▸ **Work task**: Go through the following data and transcribe exactly the stretch of lines from the one holding "CaFeTaO₅ & C2/c" to the one holding "SbNS [No. 14]", both included.

- - -

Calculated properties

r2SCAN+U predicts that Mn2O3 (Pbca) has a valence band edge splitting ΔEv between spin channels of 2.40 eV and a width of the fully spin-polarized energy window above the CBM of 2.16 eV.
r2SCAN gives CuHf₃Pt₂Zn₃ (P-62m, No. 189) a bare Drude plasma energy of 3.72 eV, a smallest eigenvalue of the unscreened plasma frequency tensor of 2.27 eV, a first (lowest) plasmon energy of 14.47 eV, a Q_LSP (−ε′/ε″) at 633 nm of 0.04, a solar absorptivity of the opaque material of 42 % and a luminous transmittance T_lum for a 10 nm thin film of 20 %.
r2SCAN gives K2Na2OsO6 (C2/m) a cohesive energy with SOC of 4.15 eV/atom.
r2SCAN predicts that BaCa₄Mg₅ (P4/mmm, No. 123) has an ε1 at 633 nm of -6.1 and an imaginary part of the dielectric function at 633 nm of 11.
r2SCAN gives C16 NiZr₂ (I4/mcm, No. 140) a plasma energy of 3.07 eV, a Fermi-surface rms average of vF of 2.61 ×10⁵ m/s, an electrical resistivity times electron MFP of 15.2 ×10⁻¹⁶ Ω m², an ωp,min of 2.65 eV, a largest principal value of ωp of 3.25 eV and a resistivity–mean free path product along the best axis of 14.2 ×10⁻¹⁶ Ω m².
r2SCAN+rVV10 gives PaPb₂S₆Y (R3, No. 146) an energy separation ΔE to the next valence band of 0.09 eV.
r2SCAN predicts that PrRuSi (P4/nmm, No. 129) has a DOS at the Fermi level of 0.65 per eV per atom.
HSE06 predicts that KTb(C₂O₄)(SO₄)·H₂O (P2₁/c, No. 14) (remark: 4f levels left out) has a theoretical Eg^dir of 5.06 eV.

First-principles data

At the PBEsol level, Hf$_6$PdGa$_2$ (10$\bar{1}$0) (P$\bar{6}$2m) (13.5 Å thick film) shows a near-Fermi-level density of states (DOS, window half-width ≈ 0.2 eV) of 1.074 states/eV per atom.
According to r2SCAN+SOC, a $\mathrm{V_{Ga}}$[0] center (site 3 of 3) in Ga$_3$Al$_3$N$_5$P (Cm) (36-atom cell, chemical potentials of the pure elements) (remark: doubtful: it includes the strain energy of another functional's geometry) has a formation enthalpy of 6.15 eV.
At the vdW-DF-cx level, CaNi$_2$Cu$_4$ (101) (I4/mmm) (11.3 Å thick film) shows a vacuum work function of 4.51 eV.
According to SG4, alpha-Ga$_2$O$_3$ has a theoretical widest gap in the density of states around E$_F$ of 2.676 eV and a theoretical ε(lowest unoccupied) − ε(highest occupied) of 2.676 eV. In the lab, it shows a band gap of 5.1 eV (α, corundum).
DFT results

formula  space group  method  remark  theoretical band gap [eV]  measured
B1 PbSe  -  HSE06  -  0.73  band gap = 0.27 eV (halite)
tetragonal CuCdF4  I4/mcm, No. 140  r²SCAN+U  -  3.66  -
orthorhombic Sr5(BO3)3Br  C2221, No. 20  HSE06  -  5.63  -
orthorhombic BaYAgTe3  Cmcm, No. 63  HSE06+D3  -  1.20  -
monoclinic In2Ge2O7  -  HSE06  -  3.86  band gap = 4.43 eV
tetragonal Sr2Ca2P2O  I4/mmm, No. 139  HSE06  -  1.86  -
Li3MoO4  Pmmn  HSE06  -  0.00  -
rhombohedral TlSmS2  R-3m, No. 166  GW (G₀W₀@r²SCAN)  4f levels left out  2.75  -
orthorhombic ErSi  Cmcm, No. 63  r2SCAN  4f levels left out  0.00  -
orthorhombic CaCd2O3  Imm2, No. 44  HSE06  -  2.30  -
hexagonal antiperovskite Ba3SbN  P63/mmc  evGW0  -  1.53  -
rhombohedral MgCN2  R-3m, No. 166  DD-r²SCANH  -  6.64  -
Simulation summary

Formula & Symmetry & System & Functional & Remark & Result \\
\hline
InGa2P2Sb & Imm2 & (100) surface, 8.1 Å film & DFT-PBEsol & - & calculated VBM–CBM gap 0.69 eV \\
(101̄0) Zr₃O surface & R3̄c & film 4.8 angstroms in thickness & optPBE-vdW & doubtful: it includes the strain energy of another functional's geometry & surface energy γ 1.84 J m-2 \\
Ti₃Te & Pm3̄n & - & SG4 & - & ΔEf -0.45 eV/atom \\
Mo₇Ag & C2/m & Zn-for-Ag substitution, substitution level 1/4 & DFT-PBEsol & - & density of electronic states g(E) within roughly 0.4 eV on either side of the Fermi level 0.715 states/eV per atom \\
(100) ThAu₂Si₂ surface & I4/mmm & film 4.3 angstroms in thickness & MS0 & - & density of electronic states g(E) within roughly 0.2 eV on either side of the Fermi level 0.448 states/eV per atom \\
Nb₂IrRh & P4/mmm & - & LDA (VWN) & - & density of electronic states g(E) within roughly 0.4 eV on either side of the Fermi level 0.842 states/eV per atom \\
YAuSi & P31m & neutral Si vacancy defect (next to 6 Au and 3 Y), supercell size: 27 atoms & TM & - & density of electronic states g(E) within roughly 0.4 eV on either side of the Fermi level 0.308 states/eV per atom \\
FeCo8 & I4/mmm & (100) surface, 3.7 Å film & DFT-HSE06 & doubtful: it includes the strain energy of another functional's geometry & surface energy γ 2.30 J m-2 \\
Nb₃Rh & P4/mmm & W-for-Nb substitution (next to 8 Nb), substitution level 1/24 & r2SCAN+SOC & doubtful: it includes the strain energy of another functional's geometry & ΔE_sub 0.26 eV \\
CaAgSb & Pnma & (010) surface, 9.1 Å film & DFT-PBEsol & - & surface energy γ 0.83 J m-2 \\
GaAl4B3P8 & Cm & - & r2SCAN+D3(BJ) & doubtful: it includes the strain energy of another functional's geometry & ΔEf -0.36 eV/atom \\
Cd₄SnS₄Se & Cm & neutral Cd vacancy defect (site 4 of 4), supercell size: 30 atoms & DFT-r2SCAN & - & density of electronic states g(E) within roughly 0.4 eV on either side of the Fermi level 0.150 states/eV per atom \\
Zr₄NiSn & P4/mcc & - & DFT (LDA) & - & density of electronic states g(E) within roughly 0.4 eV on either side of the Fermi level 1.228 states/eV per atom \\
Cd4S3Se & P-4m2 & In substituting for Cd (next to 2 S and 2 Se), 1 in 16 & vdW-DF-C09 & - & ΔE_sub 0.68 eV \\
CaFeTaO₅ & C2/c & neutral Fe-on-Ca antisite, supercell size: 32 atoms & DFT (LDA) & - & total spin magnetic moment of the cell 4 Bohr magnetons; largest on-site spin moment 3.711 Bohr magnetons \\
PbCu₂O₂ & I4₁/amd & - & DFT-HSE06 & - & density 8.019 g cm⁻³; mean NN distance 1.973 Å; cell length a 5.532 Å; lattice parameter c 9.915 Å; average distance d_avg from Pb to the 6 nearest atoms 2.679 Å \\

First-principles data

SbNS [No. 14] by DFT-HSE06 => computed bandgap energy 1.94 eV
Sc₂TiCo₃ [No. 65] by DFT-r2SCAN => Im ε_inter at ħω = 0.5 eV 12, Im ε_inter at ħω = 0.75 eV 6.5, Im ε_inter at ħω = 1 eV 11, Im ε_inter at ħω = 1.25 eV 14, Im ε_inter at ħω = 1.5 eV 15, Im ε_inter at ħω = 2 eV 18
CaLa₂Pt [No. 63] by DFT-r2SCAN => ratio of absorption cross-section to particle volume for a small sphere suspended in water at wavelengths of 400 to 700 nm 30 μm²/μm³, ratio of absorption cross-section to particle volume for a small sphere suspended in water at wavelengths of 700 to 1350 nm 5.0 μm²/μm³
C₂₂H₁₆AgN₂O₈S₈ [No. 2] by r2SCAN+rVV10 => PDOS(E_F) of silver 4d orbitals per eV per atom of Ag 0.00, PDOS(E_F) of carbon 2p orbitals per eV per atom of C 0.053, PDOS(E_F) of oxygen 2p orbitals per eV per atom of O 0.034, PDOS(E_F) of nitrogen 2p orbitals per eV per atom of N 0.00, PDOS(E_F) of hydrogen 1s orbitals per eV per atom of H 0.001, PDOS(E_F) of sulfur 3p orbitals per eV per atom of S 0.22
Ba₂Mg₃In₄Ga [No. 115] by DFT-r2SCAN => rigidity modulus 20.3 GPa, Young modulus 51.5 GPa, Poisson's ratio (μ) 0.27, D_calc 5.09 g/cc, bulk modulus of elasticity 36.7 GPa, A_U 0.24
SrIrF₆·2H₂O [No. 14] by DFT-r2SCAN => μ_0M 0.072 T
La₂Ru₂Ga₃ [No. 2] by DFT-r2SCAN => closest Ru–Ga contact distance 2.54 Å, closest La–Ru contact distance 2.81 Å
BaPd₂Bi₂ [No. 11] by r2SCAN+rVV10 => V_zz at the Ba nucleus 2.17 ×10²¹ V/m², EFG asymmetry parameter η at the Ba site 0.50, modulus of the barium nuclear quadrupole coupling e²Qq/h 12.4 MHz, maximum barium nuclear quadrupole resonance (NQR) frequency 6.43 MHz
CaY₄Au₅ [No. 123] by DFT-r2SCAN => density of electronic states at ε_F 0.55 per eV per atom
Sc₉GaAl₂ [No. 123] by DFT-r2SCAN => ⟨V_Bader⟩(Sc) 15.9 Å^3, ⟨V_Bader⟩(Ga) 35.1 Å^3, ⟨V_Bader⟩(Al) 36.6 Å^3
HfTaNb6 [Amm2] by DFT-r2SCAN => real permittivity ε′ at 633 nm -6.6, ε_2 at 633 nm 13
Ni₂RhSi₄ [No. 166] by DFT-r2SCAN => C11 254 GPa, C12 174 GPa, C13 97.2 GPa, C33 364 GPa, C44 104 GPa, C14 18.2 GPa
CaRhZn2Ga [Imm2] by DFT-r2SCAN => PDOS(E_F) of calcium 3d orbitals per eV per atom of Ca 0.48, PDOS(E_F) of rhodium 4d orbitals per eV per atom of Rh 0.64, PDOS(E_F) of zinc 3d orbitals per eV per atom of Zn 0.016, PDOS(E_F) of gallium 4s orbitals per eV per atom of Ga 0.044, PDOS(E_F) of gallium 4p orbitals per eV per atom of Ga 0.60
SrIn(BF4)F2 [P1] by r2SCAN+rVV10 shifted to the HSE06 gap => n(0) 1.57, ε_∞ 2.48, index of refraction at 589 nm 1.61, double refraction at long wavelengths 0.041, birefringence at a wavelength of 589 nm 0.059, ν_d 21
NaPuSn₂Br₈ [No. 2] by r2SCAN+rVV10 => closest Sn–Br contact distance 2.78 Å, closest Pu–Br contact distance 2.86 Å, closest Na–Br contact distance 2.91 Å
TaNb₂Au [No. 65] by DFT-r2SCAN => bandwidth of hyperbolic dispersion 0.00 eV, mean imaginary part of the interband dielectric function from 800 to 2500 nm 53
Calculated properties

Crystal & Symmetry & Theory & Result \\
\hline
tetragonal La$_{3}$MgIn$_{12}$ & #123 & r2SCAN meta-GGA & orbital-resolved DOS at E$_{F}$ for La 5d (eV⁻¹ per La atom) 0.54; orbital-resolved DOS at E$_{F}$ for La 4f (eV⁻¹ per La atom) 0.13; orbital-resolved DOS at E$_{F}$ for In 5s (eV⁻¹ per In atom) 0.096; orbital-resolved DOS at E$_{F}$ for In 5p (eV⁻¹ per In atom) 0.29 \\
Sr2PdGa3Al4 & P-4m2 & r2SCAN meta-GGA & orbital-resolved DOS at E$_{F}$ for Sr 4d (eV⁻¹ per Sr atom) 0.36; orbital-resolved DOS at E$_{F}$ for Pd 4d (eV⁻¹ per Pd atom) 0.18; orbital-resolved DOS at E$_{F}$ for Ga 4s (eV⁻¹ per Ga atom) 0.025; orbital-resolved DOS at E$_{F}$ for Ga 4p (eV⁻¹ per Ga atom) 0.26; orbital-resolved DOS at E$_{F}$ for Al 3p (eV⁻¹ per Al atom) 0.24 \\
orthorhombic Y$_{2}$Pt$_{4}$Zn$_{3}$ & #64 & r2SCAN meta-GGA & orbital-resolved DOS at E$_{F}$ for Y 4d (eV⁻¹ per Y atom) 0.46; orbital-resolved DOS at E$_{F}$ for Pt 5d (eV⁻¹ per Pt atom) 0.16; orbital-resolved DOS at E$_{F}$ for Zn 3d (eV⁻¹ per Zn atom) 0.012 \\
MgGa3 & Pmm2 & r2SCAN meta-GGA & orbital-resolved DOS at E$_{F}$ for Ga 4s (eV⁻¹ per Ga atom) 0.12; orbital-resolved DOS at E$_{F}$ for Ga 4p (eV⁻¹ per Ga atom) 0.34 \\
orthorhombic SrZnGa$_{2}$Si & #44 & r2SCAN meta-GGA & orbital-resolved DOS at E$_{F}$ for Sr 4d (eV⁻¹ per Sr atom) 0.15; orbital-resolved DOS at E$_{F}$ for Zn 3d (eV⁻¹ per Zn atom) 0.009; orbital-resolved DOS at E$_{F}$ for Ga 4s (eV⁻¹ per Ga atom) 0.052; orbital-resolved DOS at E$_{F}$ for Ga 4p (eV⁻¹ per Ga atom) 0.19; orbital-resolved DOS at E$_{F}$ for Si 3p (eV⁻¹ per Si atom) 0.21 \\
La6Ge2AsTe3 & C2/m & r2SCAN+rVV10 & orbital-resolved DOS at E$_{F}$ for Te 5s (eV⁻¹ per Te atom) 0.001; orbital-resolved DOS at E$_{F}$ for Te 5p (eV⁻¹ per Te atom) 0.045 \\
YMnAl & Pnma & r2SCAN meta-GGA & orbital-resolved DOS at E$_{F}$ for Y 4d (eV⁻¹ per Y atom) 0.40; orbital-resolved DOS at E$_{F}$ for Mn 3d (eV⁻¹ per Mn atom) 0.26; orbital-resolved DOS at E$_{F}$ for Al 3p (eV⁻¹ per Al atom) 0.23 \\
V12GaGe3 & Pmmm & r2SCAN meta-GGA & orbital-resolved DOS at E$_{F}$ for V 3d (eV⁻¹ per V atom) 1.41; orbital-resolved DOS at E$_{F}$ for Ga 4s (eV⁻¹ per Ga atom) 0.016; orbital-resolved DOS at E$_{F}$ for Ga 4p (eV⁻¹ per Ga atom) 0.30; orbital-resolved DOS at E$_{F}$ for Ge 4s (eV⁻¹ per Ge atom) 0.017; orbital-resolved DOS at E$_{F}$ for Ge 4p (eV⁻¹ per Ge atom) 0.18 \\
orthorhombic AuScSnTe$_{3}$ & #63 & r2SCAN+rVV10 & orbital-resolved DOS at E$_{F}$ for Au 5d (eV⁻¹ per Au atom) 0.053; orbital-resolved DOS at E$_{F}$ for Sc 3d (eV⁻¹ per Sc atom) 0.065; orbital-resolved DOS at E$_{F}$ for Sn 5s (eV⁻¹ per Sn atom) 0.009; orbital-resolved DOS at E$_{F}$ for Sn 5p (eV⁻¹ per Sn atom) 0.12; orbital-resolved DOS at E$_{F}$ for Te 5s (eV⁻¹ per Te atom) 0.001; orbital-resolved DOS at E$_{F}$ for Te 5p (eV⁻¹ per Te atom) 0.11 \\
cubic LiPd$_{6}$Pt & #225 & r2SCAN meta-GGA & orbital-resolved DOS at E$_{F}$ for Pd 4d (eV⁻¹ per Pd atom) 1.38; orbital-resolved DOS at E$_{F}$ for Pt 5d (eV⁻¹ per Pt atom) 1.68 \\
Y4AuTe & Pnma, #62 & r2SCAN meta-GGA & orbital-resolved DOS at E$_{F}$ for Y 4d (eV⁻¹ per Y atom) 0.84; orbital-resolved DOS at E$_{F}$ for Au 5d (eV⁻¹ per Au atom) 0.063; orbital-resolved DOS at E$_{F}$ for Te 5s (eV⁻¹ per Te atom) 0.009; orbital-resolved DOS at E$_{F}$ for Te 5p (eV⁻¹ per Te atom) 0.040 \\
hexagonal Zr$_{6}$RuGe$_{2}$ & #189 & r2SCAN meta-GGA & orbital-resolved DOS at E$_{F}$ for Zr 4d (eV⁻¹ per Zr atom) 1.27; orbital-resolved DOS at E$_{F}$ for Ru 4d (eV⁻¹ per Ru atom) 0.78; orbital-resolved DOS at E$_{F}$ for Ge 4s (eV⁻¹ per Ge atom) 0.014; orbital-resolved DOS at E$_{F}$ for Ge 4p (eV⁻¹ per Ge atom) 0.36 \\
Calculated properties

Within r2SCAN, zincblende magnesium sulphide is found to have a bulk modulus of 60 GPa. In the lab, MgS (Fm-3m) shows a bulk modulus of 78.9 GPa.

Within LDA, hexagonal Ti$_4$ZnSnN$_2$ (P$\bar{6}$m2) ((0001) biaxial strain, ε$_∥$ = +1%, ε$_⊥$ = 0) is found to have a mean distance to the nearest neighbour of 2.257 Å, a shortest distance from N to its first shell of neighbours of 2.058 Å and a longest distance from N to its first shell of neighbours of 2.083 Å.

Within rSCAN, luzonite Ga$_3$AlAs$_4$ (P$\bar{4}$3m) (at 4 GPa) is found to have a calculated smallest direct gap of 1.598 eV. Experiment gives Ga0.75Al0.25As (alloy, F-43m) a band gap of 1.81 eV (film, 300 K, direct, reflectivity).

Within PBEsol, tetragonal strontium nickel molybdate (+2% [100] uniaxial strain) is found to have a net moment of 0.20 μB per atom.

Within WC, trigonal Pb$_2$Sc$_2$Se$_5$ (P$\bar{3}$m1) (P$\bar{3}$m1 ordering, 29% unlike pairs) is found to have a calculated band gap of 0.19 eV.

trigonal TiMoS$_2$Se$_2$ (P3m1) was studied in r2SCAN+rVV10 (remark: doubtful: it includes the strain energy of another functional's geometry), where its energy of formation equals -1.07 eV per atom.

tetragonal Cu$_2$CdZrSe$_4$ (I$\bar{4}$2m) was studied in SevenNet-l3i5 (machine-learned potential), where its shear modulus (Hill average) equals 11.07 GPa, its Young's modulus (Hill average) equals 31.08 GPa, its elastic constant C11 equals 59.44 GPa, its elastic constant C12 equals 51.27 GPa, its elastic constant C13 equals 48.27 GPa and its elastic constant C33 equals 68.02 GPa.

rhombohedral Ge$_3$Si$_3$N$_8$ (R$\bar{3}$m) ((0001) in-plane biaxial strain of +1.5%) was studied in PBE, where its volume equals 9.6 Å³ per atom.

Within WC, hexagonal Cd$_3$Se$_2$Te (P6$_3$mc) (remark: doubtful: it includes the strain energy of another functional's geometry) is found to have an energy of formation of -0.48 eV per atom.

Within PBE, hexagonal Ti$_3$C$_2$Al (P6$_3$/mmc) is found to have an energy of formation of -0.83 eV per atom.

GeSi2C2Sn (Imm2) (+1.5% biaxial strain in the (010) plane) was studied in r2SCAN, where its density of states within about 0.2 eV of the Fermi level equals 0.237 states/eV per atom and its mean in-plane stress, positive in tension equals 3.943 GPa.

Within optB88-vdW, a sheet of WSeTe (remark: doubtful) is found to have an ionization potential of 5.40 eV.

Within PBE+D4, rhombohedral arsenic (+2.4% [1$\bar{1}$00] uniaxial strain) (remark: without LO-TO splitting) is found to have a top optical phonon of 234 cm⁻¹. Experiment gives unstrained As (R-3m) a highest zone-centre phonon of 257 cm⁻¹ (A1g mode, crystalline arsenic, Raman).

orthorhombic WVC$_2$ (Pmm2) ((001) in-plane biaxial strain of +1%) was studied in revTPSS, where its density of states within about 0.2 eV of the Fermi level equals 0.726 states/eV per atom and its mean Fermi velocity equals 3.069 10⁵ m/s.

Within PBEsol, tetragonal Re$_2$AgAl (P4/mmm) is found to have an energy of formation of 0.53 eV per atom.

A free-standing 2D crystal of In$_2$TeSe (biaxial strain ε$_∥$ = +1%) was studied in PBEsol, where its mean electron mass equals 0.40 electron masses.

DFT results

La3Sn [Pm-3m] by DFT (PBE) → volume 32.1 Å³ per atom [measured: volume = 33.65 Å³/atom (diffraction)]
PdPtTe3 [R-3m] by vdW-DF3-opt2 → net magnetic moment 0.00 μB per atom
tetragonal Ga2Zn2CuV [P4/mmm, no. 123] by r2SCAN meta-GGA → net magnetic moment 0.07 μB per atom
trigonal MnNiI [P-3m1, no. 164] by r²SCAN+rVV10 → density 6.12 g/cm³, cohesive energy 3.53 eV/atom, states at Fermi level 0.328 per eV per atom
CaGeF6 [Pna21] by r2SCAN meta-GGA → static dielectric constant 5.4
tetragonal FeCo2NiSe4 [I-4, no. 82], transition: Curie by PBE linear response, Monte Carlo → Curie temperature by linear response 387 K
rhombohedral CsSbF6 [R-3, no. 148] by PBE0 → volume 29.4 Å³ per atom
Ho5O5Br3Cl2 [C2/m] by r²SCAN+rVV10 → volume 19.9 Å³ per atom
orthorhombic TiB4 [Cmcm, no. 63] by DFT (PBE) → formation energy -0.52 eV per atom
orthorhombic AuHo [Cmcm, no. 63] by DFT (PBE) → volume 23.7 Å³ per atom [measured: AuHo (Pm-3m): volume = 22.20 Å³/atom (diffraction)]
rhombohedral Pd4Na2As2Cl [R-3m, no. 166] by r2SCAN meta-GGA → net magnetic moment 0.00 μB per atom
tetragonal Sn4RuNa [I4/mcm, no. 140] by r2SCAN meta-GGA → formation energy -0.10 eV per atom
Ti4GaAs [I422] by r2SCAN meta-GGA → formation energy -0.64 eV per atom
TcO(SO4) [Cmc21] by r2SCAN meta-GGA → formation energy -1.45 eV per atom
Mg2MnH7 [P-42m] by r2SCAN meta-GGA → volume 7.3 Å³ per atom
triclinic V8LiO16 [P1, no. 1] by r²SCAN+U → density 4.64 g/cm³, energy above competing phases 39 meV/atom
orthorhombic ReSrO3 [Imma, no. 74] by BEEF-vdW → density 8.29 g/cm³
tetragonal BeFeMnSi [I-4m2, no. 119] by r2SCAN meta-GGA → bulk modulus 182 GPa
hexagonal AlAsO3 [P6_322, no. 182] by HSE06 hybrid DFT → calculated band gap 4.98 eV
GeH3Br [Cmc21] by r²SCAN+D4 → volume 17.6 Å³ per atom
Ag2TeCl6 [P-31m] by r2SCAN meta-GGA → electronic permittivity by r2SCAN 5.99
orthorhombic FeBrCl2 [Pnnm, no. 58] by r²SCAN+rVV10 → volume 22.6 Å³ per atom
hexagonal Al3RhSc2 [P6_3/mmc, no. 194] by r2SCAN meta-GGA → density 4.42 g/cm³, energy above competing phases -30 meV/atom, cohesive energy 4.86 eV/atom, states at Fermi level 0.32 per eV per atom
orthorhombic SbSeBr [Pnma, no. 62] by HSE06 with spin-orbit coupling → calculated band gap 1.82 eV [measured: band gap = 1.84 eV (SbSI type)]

- - -

▸ **Exercise output**:
CaFeTaO₅ & C2/c & neutral Fe-on-Ca antisite, supercell size: 32 atoms & DFT (LDA) & - & total spin magnetic moment of the cell 4 Bohr magnetons; largest on-site spin moment 3.711 Bohr magnetons \\
PbCu₂O₂ & I4₁/amd & - & DFT-HSE06 & - & density 8.019 g cm⁻³; mean NN distance 1.973 Å; cell length a 5.532 Å; lattice parameter c 9.915 Å; average distance d_avg from Pb to the 6 nearest atoms 2.679 Å \\

First-principles data

SbNS [No. 14] by DFT-HSE06 => computed bandgap energy 1.94 eV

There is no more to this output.